As of Wednesday, trading in Federal Funds Rate futures indicated no expectation of a hike this month and only a 24% likelihood in March, according to data analyzed by Bloomberg. Maintaining low rates, while undesirable for banks that rely on interest as a key revenue source, would be beneficial to borrowers, particularly those with high-risk credit ratings or straitened financial circumstances, such as oil producers hammered by plummeting crude prices.
The central bank said after December's increase of 25 basis points, the first since it cut rates to nearly zero to bolster the economy in 2008, that members would remain accommodative, relying on economic and employment data to guide the pace of increases.
The Fed will probably at least signal its awareness of concerns over China's slowing economy as well as declining prices of oil and raw materials when the meeting concludes Wednesday, Hanson noted. Oil touched a low of $26.55 a barrel last week, down more than 40% over the past 12 months, before rallying, and both the Standard & Poor's 500 Index and the Dow Jones Industrial Average are down for the year.

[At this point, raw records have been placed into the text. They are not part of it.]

compound & space group & case & functional & remark & result \\
\hline
SnBiSbTe$_4$ & - & two-dimensional crystal & r2SCAN & - & conduction band minimum below the vacuum level 4.25 eV \\
Nb8As3P5 & Cmm2 & - & HSE12s & - & electronic density of states near the Fermi level (within about 0.4 eV) 0.170 states/eV per atom \\
Mo$_2$GaC MAX phase & P6$_3$/mmc & - & rMS-RPBEl & - & electronic density of states near the Fermi level (within about 0.4 eV) 0.570 states/eV per atom \\
YCu2O4 & I41/a & - & PBEsol & - & net magnetic moment μ 0.12 μ_B/atom \\
tetragonal Rb$_2$NiBr$_5$ & I4mm & - & r2SCAN & - & largest atomic spin magnetic moment 0.918 Bohr magnetons \\
hexagonal SrAuP & P6$_3$/mmc & (11$\bar{2}$0) slab, thickness t = 4.3 Å & sX-LDA & - & ionization potential 3.91 eV \\
orthorhombic Rb$_3$NbSe$_2$Te$_2$ & Fmm2 & - & PET-OMat-S (machine-learned potential) & - & ΔH$_f$ -0.97 eV atom⁻¹ \\
monoclinic VSbO$_5$ & C2/c & - & HSE06 & - & calculated largest spacing between adjacent energy levels near the Fermi level 3.492 eV; calculated E$_{gap}$ (HOMO-LUMO) 3.492 eV \\
tetragonal Ti$_8$In & I4/mmm & (100) slab, thickness t = 13.3 Å & r2SCAN & - & electronic density of states near the Fermi level (within about 0.2 eV) 1.362 states/eV per atom \\
rhombohedral LiCa$_3$SbO$_6$ & R$\bar{3}$c & Na$_{\mathrm{Ca}}$, 1 out of 12 & r2SCAN & - & a 9.392 Å; lattice parameter c 10.83 Å; mean dopant–neighbour distance over the 6 closest atoms 2.502 Å; per-atom volume change ΔV/V$_0$ 0.190 % \\
orthorhombic SrMgAu & Pnma & - & PBEsol & - & electronic density of states near the Fermi level (within about 0.4 eV) 0.535 states/eV per atom \\
Nb2MoSi2 & P4/mbm & neutral C interstitial, 30-atom cell & r2SCAN+SOC & - & electronic density of states near the Fermi level (within about 0.4 eV) 0.618 states/eV per atom \\
orthorhombic Ca$_2$MgWN$_4$ & Pmn2$_1$ & - & SCAN & doubtful: it includes the strain energy of another functional's geometry & ΔH$_f$ -1.18 eV atom⁻¹ \\
trigonal ZrTa$_4$Nb$_3$N$_8$ & P3m1 & - & PBEsol & - & ΔH$_f$ -1.35 eV atom⁻¹ \\
rhombohedral Zr$_6$RuIn & R$\bar{3}$ & neutral V$_{\mathrm{In}}$, 32-atom supercell & r2SCAN & - & mean radial shift ⟨Δr⟩ of the defect's first neighbours (negative if inward) 0.015 Å; largest displacement magnitude among host-lattice atoms 0.048 Å \\
NaRhF6 & Fm-3m & - & HSE06 & - & largest atomic spin magnetic moment 1.267 Bohr magnetons \\
hexagonal Ba$_2$Sr$_3$InGa$_5$ & P$\bar{6}$m2 & neutral V$_{\mathrm{Ga}}$ (4-fold site), 33-atom supercell & r2SCAN & - & mean radial shift ⟨Δr⟩ of the defect's first neighbours (negative if inward) -0.042 Å; largest displacement magnitude among host-lattice atoms 0.162 Å \\
monoclinic Sr$_2$Pt$_2$Al$_3$ & C2/m & (001) slab, thickness t = 19.4 Å & r2SCAN & - & electronic density of states near the Fermi level (within about 0.2 eV) 0.371 states/eV per atom \\
SrPtAl2Si & I4mm & (100) surface, 6.3 Å film & HSE06 & doubtful: it includes the strain energy of another functional's geometry & surface energy 1.18 J/m2 \\
TiVO4 & Pca21 & - & PBEsol & doubtful & calculated largest spacing between adjacent energy levels near the Fermi level 1.398 eV \\
monoclinic InAlPAs & Cm & (010) slab, thickness t = 8.2 Å & sX-LDA & - & calculated bandgap 1.66 eV \\
orthorhombic BaPbHf$_2$O$_6$ & Amm2 & Cu$_{\mathrm{Pb}}$, 1 out of 4 & r2SCAN+rVV10 & - & total spin moment per cell 1 Bohr magnetons; largest atomic spin magnetic moment 0.635 Bohr magnetons \\
monoclinic HfTiS$_2$Se$_2$ & P2/m & - & rVV10 & - & calculated bandgap 0.00 eV \\
YCoGe & P4/nmm & neutral Ge vacancy, 24-atom cell & r2SCAN & - & electronic density of states near the Fermi level (within about 0.4 eV) 0.691 states/eV per atom \\
monoclinic ZrNbNO$_3$ & P2$_1$ & (100) slab, thickness t = 5.0 Å & PBEsol & - & surface energy 1.14 J/m2 \\
trigonal TaSn$_3$S$_2$Se$_6$ & P3m1 & neutral Se$_{\mathrm{Sn}}$ (site 3 of 3), 48-atom supercell & HSE06+D3(BJ) & - & electronic density of states near the Fermi level (within about 0.4 eV) 0.164 states/eV per atom \\
tetragonal MgYPd$_5$As$_2$ & P4/mmm & - & MACE-MPA-0 (machine-learned potential) & - & VRH shear modulus G 22.34 GPa; aggregate Young's modulus Y (VRH) 62.52 GPa; stiffness matrix element C11 149.1 GPa; stiffness matrix element C12 56.50 GPa; stiffness matrix element C13 97.78 GPa; stiffness matrix element C33 140.1 GPa \\
orthorhombic CoPt$_5$Ni$_6$ & Immm & - & PBEsol & - & bulk modulus K 248 GPa \\
YAuIn & P-62m & (10-10) surface, 6.6 Å film & r2SCAN+SOC & doubtful & electronic density of states near the Fermi level (within about 0.2 eV) 1.037 states/eV per atom \\
monoclinic ScCu$_2$O$_4$ & C2/c & La$_{\mathrm{Sc}}$, 1 out of 4 & vdW-DF2 & - & total spin moment per cell 3.518 Bohr magnetons \\
rhombohedral Ni$_6$AgS$_8$ & R$\bar{3}$ & Cl$_{\mathrm{S}}$ (next to 1 Ag and 3 Ni), 1 out of 16 & SOGGA & doubtful: it includes the strain energy of another functional's geometry & substitutional energy 0.13 eV \\
tetragonal CoFe & P4mm & neutral V$_{\mathrm{Co}}$ (site 3 of 4), 32-atom supercell & PBEsol & - & electronic density of states near the Fermi level (within about 0.4 eV) 0.804 states/eV per atom; spin polarization ratio near the Fermi energy -51.09 %; total spin moment per cell 68.24 Bohr magnetons; largest atomic spin magnetic moment 2.782 Bohr magnetons \\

A statement after the meeting might note "downside risks, particularly from abroad" or greater concern about inflation, which has yet to reach the bank's 2% goal, Hanson said.
Indeed, inflation was cited as a concern by New York Fed President William Dudley in a speech a week ago when he described the overall U.S. economy as relatively strong. Dudley based that assessment, in part, on improvements in the U.S. job and housing markets as well as gains in consumer spending.
"I don't disagree with our critics that there were risks from lifting off in December versus waiting a little longer," said Dudley, who as president of the New York Fed holds a permanent seat on the monetary policy committee. "My judgment was that these risks were manageable."
Future rate increases depend on how incoming data weighs on the economic outlook, he noted. As of December, committee members anticipated hikes this year -- and afterward -- would push rates to 3% to 4% over the long term, Dudley said.
This month, at any rate, "the Fed is almost certain to not make any changes to key interest rates," PNC bank's William Stone said in a note to clients. "Commentary will be closely watched for indications of timing for future hikes, with current Fed projections calling for four hikes in 2016 and the market only pricing in one."
While banks have been eager for higher rates, executives said during fourth-quarter earnings reports that they're not taking further rate hikes as a given. Uncertainty about rates, combined with concerns about possible energy loan defaults, has helped pull the KBW Bank Index down by 17% so far this year, more than double broader market declines.
JPMorgan Chase (JPM) - Get Report, the largest U.S. bank, based a projection of $2 billion in additional interest income this year solely on the December rate hike combined with increases in lending volume, CFO Marianne Lake said on a conference call.
The biggest U.S. mortgage lender, Wells Fargo (WFC) - Get Report, said its executives were working with models based on a range of rate-hike outlooks -- from just one to as many as four. Increases by the Fed could push interest income growth this year past the 4% gain in 2015, the bank said.
"We've worked very hard to produce the type of net interest income growth that we have in a no-hike environment for the last several years, so we'll see what the future holds," said CFO John Shrewsberry. "It feels a little bit different every day."